Reproduce each line below with no alterations.

- Data excerpt
******
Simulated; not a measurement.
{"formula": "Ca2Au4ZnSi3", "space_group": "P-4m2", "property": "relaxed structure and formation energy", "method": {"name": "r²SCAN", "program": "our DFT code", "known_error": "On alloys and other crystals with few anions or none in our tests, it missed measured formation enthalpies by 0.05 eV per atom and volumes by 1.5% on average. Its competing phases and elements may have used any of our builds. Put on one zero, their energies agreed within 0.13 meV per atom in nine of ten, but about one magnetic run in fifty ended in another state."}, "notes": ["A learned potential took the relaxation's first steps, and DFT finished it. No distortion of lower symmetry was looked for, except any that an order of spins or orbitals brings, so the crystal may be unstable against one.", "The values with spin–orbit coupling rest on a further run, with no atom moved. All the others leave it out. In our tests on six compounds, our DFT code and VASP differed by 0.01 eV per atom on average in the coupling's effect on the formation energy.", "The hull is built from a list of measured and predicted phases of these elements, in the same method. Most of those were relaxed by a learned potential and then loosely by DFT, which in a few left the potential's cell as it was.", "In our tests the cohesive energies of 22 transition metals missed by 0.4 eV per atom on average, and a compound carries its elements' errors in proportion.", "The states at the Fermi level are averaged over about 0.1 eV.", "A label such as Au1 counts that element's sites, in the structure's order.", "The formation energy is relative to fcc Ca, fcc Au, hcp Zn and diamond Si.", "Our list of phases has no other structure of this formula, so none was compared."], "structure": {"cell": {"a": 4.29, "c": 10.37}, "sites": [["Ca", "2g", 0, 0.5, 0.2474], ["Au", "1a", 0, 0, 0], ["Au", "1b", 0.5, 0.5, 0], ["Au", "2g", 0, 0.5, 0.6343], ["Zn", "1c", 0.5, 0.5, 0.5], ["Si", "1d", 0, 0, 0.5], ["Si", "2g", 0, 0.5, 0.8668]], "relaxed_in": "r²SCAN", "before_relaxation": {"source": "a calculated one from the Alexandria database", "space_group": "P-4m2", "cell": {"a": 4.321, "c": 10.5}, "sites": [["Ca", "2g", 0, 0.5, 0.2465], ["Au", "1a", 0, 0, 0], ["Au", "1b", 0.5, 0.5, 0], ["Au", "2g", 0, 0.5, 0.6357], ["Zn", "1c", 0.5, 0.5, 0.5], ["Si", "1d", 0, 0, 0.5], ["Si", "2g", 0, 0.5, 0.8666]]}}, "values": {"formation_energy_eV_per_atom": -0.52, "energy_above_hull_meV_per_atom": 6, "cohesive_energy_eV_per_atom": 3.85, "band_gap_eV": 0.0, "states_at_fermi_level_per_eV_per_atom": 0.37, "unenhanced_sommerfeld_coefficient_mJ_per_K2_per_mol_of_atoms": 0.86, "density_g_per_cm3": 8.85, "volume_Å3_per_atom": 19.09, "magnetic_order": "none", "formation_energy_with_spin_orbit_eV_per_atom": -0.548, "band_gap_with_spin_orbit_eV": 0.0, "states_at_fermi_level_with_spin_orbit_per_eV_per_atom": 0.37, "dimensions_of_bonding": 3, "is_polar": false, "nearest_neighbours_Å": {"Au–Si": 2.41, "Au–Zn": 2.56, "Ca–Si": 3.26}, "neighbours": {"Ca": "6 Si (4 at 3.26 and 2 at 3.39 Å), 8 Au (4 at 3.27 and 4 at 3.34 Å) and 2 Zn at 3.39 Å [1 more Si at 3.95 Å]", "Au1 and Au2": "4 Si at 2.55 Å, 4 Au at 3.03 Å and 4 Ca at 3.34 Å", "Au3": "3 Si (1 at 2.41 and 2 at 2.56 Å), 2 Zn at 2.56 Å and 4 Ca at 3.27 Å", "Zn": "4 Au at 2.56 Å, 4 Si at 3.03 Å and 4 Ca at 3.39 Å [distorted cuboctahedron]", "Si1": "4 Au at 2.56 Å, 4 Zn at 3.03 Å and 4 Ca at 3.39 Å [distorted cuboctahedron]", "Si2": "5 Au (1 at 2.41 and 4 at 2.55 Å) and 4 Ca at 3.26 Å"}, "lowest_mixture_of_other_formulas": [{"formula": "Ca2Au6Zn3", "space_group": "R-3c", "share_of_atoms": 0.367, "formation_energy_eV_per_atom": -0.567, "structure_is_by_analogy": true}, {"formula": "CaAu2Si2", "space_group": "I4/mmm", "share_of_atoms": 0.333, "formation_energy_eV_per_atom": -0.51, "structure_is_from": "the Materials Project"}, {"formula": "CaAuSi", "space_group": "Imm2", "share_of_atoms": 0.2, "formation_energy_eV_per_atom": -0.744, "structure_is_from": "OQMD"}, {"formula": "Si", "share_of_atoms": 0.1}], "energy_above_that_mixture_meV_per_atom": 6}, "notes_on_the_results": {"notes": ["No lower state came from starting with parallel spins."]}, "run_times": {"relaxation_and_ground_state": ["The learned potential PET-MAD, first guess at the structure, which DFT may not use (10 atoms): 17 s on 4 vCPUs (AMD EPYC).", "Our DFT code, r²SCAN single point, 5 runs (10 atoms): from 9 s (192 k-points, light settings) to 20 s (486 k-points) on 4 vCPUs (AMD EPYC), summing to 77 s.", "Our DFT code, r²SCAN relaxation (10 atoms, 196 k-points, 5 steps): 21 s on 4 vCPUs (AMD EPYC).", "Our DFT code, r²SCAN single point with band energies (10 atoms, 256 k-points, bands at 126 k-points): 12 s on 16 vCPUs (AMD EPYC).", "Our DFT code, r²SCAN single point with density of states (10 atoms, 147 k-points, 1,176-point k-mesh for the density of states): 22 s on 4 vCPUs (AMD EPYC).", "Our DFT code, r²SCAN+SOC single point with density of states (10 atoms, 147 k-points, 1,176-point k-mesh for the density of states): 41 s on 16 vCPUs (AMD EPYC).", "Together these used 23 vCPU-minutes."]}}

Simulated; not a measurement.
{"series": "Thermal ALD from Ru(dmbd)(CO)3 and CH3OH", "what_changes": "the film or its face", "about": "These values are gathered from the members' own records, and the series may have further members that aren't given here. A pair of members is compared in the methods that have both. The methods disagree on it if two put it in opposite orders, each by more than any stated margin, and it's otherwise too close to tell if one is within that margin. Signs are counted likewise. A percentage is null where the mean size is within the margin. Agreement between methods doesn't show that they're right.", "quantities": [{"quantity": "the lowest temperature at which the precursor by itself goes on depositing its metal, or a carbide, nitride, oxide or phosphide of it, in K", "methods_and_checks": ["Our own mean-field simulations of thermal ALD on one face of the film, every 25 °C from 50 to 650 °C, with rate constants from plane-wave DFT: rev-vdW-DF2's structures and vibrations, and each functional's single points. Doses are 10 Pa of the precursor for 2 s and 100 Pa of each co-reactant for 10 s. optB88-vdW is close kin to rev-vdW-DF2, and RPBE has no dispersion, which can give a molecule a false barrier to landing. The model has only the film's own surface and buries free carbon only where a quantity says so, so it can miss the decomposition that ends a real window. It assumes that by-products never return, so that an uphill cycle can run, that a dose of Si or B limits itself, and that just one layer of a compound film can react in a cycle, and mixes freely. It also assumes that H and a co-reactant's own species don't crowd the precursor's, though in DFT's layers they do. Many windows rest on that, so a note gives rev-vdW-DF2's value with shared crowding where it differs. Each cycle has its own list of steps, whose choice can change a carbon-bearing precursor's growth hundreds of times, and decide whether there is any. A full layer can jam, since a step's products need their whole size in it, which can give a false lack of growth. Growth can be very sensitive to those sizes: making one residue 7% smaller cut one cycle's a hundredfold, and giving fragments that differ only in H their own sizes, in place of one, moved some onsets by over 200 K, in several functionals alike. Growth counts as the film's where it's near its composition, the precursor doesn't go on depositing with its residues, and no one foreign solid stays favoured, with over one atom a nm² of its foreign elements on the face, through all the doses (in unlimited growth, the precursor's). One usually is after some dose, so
******
- Result of the exercise
Simulated; not a measurement.
{"formula": "Ca2Au4ZnSi3", "space_group": "P-4m2", "property": "relaxed structure and formation energy", "method": {"name": "r²SCAN", "program": "our DFT code", "known_error": "On alloys and other crystals with few anions or none in our tests, it missed measured formation enthalpies by 0.05 eV per atom and volumes by 1.5% on average. Its competing phases and elements may have used any of our builds. Put on one zero, their energies agreed within 0.13 meV per atom in nine of ten, but about one magnetic run in fifty ended in another state."}, "notes": ["A learned potential took the relaxation's first steps, and DFT finished it. No distortion of lower symmetry was looked for, except any that an order of spins or orbitals brings, so the crystal may be unstable against one.", "The values with spin–orbit coupling rest on a further run, with no atom moved. All the others leave it out. In our tests on six compounds, our DFT code and VASP differed by 0.01 eV per atom on average in the coupling's effect on the formation energy.", "The hull is built from a list of measured and predicted phases of these elements, in the same method. Most of those were relaxed by a learned potential and then loosely by DFT, which in a few left the potential's cell as it was.", "In our tests the cohesive energies of 22 transition metals missed by 0.4 eV per atom on average, and a compound carries its elements' errors in proportion.", "The states at the Fermi level are averaged over about 0.1 eV.", "A label such as Au1 counts that element's sites, in the structure's order.", "The formation energy is relative to fcc Ca, fcc Au, hcp Zn and diamond Si.", "Our list of phases has no other structure of this formula, so none was compared."], "structure": {"cell": {"a": 4.29, "c": 10.37}, "sites": [["Ca", "2g", 0, 0.5, 0.2474], ["Au", "1a", 0, 0, 0], ["Au", "1b", 0.5, 0.5, 0], ["Au", "2g", 0, 0.5, 0.6343], ["Zn", "1c", 0.5, 0.5, 0.5], ["Si", "1d", 0, 0, 0.5], ["Si", "2g", 0, 0.5, 0.8668]], "relaxed_in": "r²SCAN", "before_relaxation": {"source": "a calculated one from the Alexandria database", "space_group": "P-4m2", "cell": {"a": 4.321, "c": 10.5}, "sites": [["Ca", "2g", 0, 0.5, 0.2465], ["Au", "1a", 0, 0, 0], ["Au", "1b", 0.5, 0.5, 0], ["Au", "2g", 0, 0.5, 0.6357], ["Zn", "1c", 0.5, 0.5, 0.5], ["Si", "1d", 0, 0, 0.5], ["Si", "2g", 0, 0.5, 0.8666]]}}, "values": {"formation_energy_eV_per_atom": -0.52, "energy_above_hull_meV_per_atom": 6, "cohesive_energy_eV_per_atom": 3.85, "band_gap_eV": 0.0, "states_at_fermi_level_per_eV_per_atom": 0.37, "unenhanced_sommerfeld_coefficient_mJ_per_K2_per_mol_of_atoms": 0.86, "density_g_per_cm3": 8.85, "volume_Å3_per_atom": 19.09, "magnetic_order": "none", "formation_energy_with_spin_orbit_eV_per_atom": -0.548, "band_gap_with_spin_orbit_eV": 0.0, "states_at_fermi_level_with_spin_orbit_per_eV_per_atom": 0.37, "dimensions_of_bonding": 3, "is_polar": false, "nearest_neighbours_Å": {"Au–Si": 2.41, "Au–Zn": 2.56, "Ca–Si": 3.26}, "neighbours": {"Ca": "6 Si (4 at 3.26 and 2 at 3.39 Å), 8 Au (4 at 3.27 and 4 at 3.34 Å) and 2 Zn at 3.39 Å [1 more Si at 3.95 Å]", "Au1 and Au2": "4 Si at 2.55 Å, 4 Au at 3.03 Å and 4 Ca at 3.34 Å", "Au3": "3 Si (1 at 2.41 and 2 at 2.56 Å), 2 Zn at 2.56 Å and 4 Ca at 3.27 Å", "Zn": "4 Au at 2.56 Å, 4 Si at 3.03 Å and 4 Ca at 3.39 Å [distorted cuboctahedron]", "Si1": "4 Au at 2.56 Å, 4 Zn at 3.03 Å and 4 Ca at 3.39 Å [distorted cuboctahedron]", "Si2": "5 Au (1 at 2.41 and 4 at 2.55 Å) and 4 Ca at 3.26 Å"}, "lowest_mixture_of_other_formulas": [{"formula": "Ca2Au6Zn3", "space_group": "R-3c", "share_of_atoms": 0.367, "formation_energy_eV_per_atom": -0.567, "structure_is_by_analogy": true}, {"formula": "CaAu2Si2", "space_group": "I4/mmm", "share_of_atoms": 0.333, "formation_energy_eV_per_atom": -0.51, "structure_is_from": "the Materials Project"}, {"formula": "CaAuSi", "space_group": "Imm2", "share_of_atoms": 0.2, "formation_energy_eV_per_atom": -0.744, "structure_is_from": "OQMD"}, {"formula": "Si", "share_of_atoms": 0.1}], "energy_above_that_mixture_meV_per_atom": 6}, "notes_on_the_results": {"notes": ["No lower state came from starting with parallel spins."]}, "run_times": {"relaxation_and_ground_state": ["The learned potential PET-MAD, first guess at the structure, which DFT may not use (10 atoms): 17 s on 4 vCPUs (AMD EPYC).", "Our DFT code, r²SCAN single point, 5 runs (10 atoms): from 9 s (192 k-points, light settings) to 20 s (486 k-points) on 4 vCPUs (AMD EPYC), summing to 77 s.", "Our DFT code, r²SCAN relaxation (10 atoms, 196 k-points, 5 steps): 21 s on 4 vCPUs (AMD EPYC).", "Our DFT code, r²SCAN single point with band energies (10 atoms, 256 k-points, bands at 126 k-points): 12 s on 16 vCPUs (AMD EPYC).", "Our DFT code, r²SCAN single point with density of states (10 atoms, 147 k-points, 1,176-point k-mesh for the density of states): 22 s on 4 vCPUs (AMD EPYC).", "Our DFT code, r²SCAN+SOC single point with density of states (10 atoms, 147 k-points, 1,176-point k-mesh for the density of states): 41 s on 16 vCPUs (AMD EPYC).", "Together these used 23 vCPU-minutes."]}}

Simulated; not a measurement.
{"series": "Thermal ALD from Ru(dmbd)(CO)3 and CH3OH", "what_changes": "the film or its face", "about": "These values are gathered from the members' own records, and the series may have further members that aren't given here. A pair of members is compared in the methods that have both. The methods disagree on it if two put it in opposite orders, each by more than any stated margin, and it's otherwise too close to tell if one is within that margin. Signs are counted likewise. A percentage is null where the mean size is within the margin. Agreement between methods doesn't show that they're right.", "quantities": [{"quantity": "the lowest temperature at which the precursor by itself goes on depositing its metal, or a carbide, nitride, oxide or phosphide of it, in K", "methods_and_checks": ["Our own mean-field simulations of thermal ALD on one face of the film, every 25 °C from 50 to 650 °C, with rate constants from plane-wave DFT: rev-vdW-DF2's structures and vibrations, and each functional's single points. Doses are 10 Pa of the precursor for 2 s and 100 Pa of each co-reactant for 10 s. optB88-vdW is close kin to rev-vdW-DF2, and RPBE has no dispersion, which can give a molecule a false barrier to landing. The model has only the film's own surface and buries free carbon only where a quantity says so, so it can miss the decomposition that ends a real window. It assumes that by-products never return, so that an uphill cycle can run, that a dose of Si or B limits itself, and that just one layer of a compound film can react in a cycle, and mixes freely. It also assumes that H and a co-reactant's own species don't crowd the precursor's, though in DFT's layers they do. Many windows rest on that, so a note gives rev-vdW-DF2's value with shared crowding where it differs. Each cycle has its own list of steps, whose choice can change a carbon-bearing precursor's growth hundreds of times, and decide whether there is any. A full layer can jam, since a step's products need their whole size in it, which can give a false lack of growth. Growth can be very sensitive to those sizes: making one residue 7% smaller cut one cycle's a hundredfold, and giving fragments that differ only in H their own sizes, in place of one, moved some onsets by over 200 K, in several functionals alike. Growth counts as the film's where it's near its composition, the precursor doesn't go on depositing with its residues, and no one foreign solid stays favoured, with over one atom a nm² of its foreign elements on the face, through all the doses (in unlimited growth, the precursor's). One usually is after some dose, so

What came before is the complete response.